I don't know how many press releases I've read that proudly declare the band in question "the new Converge" or some variation of such, only for the band to be boring, straight-laced and pedestrian; not worthy of being mentioned in the same sentence as Converge, let alone of taking their mantle. Well Chariots are the real deal. I just reviewed the new Malkovitch album, and whilst it certainly isn't something you'd want to play at a pensioners disco, compared to this it sounds like a collection of nursery rhymes sung by small kittens and fluffy bunnies.

One review I've read makes the comment that this is the record Converge's 'You Fail Me' should have been, and while this may seem like another example of journalistic over-enthusiasm, it really isn't. You see 'Daybreak' is right up there with anything that Converge, or any other band of their ilk for that matter, have ever produced.

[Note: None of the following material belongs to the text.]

Tb$_{4}$Zr$_{6}$Sc$_{15}$Sb$_{15}$ (space group P6$_{3}$/mcm, #193) by ML-r²SCAN+rVV10 => unscreened plasma frequency 2.20 eV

Opener 'The Immortalist' rumbles into life with a menacing intensity; an avalanche of distorted screams from which the only respite is a barely perceptible pause for Emile's contemptuous cry "I guess that's why you’ll fit right in". 'Friends Forever' has a more elastic structure; languid guitars grind and bend over freeform drumming breaks before a soothing post-rock bridge cascades into a strained finale. The epic 'Armour Of God' is a largely restrained affair of gently reverberating progressions, momentarily exploding into a brief yet glorious car crash of dissonance. 'Eldorado'; home to one of the most brutally powerful openings this side of Bush's 'Shock & Awe' campaign, is a seething torrent of razor-sharp riffs and staccato disharmonies – you'll be picking splinters of this song out of your broken skin for weeks.

And don't go searching hopefully for a soothing instrumental that will allow you to catch breath – there isn't one. Throughout 'Daybreak', Chariots' blistering intensity burns against the acid-etched production to the point where the whole thing threatens to collapse under it's own ferocity, like a slide that's stuck in the projector and is starting to yellow and melt.

Describing Chariots' subtle blend of sounds is less easy than it may appear. Imagine combining the fractious hardcore of Converge with the avant-garde metal of Will Haven, Palehorse's affinity for sun-scorched over-distortion and Mogwai's haunting squalls, and you'll be batting on the right pitch. Whatever it is, the result is spectacular.